◆ ACTIVITY
Below is a listing; copy all of it exactly.

PROVIDED MATERIAL Start Marker

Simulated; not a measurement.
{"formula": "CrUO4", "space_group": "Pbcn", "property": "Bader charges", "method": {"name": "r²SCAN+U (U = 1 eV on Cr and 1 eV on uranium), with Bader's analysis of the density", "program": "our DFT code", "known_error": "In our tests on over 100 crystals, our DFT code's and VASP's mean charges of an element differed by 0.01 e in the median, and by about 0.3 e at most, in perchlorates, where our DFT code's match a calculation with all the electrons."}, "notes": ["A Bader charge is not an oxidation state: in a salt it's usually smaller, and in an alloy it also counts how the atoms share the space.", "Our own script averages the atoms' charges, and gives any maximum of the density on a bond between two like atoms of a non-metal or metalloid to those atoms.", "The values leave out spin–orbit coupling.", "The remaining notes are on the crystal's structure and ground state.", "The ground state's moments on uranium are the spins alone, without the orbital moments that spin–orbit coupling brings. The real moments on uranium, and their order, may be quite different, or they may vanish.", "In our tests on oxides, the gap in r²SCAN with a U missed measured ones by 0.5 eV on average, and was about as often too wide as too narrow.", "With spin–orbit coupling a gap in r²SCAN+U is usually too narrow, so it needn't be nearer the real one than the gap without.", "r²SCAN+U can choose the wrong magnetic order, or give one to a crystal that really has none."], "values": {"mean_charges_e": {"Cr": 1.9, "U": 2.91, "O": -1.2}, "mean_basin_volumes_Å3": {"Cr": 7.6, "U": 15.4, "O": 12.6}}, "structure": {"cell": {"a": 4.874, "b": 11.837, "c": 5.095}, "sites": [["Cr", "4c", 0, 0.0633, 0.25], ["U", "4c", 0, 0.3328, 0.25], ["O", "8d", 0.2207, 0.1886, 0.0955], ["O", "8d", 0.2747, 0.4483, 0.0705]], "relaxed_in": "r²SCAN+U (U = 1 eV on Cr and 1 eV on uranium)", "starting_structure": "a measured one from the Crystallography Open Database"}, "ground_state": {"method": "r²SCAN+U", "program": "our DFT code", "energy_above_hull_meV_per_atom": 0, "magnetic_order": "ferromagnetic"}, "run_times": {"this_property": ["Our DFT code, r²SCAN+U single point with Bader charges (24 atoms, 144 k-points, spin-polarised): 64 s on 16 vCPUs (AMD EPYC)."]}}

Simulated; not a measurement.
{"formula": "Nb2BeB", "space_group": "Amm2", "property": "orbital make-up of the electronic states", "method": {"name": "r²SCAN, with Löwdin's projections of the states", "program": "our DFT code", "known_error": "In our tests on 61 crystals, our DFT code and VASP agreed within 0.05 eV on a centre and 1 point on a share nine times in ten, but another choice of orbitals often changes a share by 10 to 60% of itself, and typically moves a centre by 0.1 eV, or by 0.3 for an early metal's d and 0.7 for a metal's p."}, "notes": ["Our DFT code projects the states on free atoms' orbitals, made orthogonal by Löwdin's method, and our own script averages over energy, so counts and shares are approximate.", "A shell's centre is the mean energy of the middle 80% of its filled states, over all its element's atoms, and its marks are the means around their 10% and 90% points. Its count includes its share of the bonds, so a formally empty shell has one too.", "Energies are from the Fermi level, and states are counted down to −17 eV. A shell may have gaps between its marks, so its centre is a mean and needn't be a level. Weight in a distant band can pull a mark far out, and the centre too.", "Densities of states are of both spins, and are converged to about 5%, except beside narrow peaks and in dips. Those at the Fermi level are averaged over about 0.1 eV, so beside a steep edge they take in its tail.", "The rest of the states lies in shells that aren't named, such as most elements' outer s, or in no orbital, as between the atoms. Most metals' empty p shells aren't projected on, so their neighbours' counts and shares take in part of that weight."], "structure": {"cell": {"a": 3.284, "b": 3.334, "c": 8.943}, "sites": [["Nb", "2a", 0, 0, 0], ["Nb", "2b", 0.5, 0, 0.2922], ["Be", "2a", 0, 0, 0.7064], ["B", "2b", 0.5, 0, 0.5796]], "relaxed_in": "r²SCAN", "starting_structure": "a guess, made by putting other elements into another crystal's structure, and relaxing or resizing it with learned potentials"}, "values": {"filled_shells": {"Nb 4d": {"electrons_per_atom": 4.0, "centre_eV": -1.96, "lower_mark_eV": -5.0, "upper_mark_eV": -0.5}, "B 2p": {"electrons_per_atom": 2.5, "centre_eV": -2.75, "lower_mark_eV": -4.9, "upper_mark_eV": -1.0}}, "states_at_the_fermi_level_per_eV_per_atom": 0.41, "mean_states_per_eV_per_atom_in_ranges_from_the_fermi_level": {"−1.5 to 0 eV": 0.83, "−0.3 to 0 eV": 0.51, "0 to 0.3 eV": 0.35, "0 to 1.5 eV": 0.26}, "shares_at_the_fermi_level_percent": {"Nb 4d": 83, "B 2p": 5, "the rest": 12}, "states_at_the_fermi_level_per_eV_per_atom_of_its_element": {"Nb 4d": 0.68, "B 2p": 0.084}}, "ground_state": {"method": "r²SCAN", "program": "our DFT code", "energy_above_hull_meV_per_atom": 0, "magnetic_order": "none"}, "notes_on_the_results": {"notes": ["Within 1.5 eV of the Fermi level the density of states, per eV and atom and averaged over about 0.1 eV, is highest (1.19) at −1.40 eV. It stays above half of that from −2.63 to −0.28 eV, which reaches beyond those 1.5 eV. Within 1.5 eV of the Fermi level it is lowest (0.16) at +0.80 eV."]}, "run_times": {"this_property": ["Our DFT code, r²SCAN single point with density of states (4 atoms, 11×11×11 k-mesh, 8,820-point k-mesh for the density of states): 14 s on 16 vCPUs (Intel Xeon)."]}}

PROVIDED MATERIAL End Marker

◆ ANSWER TO THE PROBLEM
Simulated; not a measurement.
{"formula": "CrUO4", "space_group": "Pbcn", "property": "Bader charges", "method": {"name": "r²SCAN+U (U = 1 eV on Cr and 1 eV on uranium), with Bader's analysis of the density", "program": "our DFT code", "known_error": "In our tests on over 100 crystals, our DFT code's and VASP's mean charges of an element differed by 0.01 e in the median, and by about 0.3 e at most, in perchlorates, where our DFT code's match a calculation with all the electrons."}, "notes": ["A Bader charge is not an oxidation state: in a salt it's usually smaller, and in an alloy it also counts how the atoms share the space.", "Our own script averages the atoms' charges, and gives any maximum of the density on a bond between two like atoms of a non-metal or metalloid to those atoms.", "The values leave out spin–orbit coupling.", "The remaining notes are on the crystal's structure and ground state.", "The ground state's moments on uranium are the spins alone, without the orbital moments that spin–orbit coupling brings. The real moments on uranium, and their order, may be quite different, or they may vanish.", "In our tests on oxides, the gap in r²SCAN with a U missed measured ones by 0.5 eV on average, and was about as often too wide as too narrow.", "With spin–orbit coupling a gap in r²SCAN+U is usually too narrow, so it needn't be nearer the real one than the gap without.", "r²SCAN+U can choose the wrong magnetic order, or give one to a crystal that really has none."], "values": {"mean_charges_e": {"Cr": 1.9, "U": 2.91, "O": -1.2}, "mean_basin_volumes_Å3": {"Cr": 7.6, "U": 15.4, "O": 12.6}}, "structure": {"cell": {"a": 4.874, "b": 11.837, "c": 5.095}, "sites": [["Cr", "4c", 0, 0.0633, 0.25], ["U", "4c", 0, 0.3328, 0.25], ["O", "8d", 0.2207, 0.1886, 0.0955], ["O", "8d", 0.2747, 0.4483, 0.0705]], "relaxed_in": "r²SCAN+U (U = 1 eV on Cr and 1 eV on uranium)", "starting_structure": "a measured one from the Crystallography Open Database"}, "ground_state": {"method": "r²SCAN+U", "program": "our DFT code", "energy_above_hull_meV_per_atom": 0, "magnetic_order": "ferromagnetic"}, "run_times": {"this_property": ["Our DFT code, r²SCAN+U single point with Bader charges (24 atoms, 144 k-points, spin-polarised): 64 s on 16 vCPUs (AMD EPYC)."]}}

Simulated; not a measurement.
{"formula": "Nb2BeB", "space_group": "Amm2", "property": "orbital make-up of the electronic states", "method": {"name": "r²SCAN, with Löwdin's projections of the states", "program": "our DFT code", "known_error": "In our tests on 61 crystals, our DFT code and VASP agreed within 0.05 eV on a centre and 1 point on a share nine times in ten, but another choice of orbitals often changes a share by 10 to 60% of itself, and typically moves a centre by 0.1 eV, or by 0.3 for an early metal's d and 0.7 for a metal's p."}, "notes": ["Our DFT code projects the states on free atoms' orbitals, made orthogonal by Löwdin's method, and our own script averages over energy, so counts and shares are approximate.", "A shell's centre is the mean energy of the middle 80% of its filled states, over all its element's atoms, and its marks are the means around their 10% and 90% points. Its count includes its share of the bonds, so a formally empty shell has one too.", "Energies are from the Fermi level, and states are counted down to −17 eV. A shell may have gaps between its marks, so its centre is a mean and needn't be a level. Weight in a distant band can pull a mark far out, and the centre too.", "Densities of states are of both spins, and are converged to about 5%, except beside narrow peaks and in dips. Those at the Fermi level are averaged over about 0.1 eV, so beside a steep edge they take in its tail.", "The rest of the states lies in shells that aren't named, such as most elements' outer s, or in no orbital, as between the atoms. Most metals' empty p shells aren't projected on, so their neighbours' counts and shares take in part of that weight."], "structure": {"cell": {"a": 3.284, "b": 3.334, "c": 8.943}, "sites": [["Nb", "2a", 0, 0, 0], ["Nb", "2b", 0.5, 0, 0.2922], ["Be", "2a", 0, 0, 0.7064], ["B", "2b", 0.5, 0, 0.5796]], "relaxed_in": "r²SCAN", "starting_structure": "a guess, made by putting other elements into another crystal's structure, and relaxing or resizing it with learned potentials"}, "values": {"filled_shells": {"Nb 4d": {"electrons_per_atom": 4.0, "centre_eV": -1.96, "lower_mark_eV": -5.0, "upper_mark_eV": -0.5}, "B 2p": {"electrons_per_atom": 2.5, "centre_eV": -2.75, "lower_mark_eV": -4.9, "upper_mark_eV": -1.0}}, "states_at_the_fermi_level_per_eV_per_atom": 0.41, "mean_states_per_eV_per_atom_in_ranges_from_the_fermi_level": {"−1.5 to 0 eV": 0.83, "−0.3 to 0 eV": 0.51, "0 to 0.3 eV": 0.35, "0 to 1.5 eV": 0.26}, "shares_at_the_fermi_level_percent": {"Nb 4d": 83, "B 2p": 5, "the rest": 12}, "states_at_the_fermi_level_per_eV_per_atom_of_its_element": {"Nb 4d": 0.68, "B 2p": 0.084}}, "ground_state": {"method": "r²SCAN", "program": "our DFT code", "energy_above_hull_meV_per_atom": 0, "magnetic_order": "none"}, "notes_on_the_results": {"notes": ["Within 1.5 eV of the Fermi level the density of states, per eV and atom and averaged over about 0.1 eV, is highest (1.19) at −1.40 eV. It stays above half of that from −2.63 to −0.28 eV, which reaches beyond those 1.5 eV. Within 1.5 eV of the Fermi level it is lowest (0.16) at +0.80 eV."]}, "run_times": {"this_property": ["Our DFT code, r²SCAN single point with density of states (4 atoms, 11×11×11 k-mesh, 8,820-point k-mesh for the density of states): 14 s on 16 vCPUs (Intel Xeon)."]}}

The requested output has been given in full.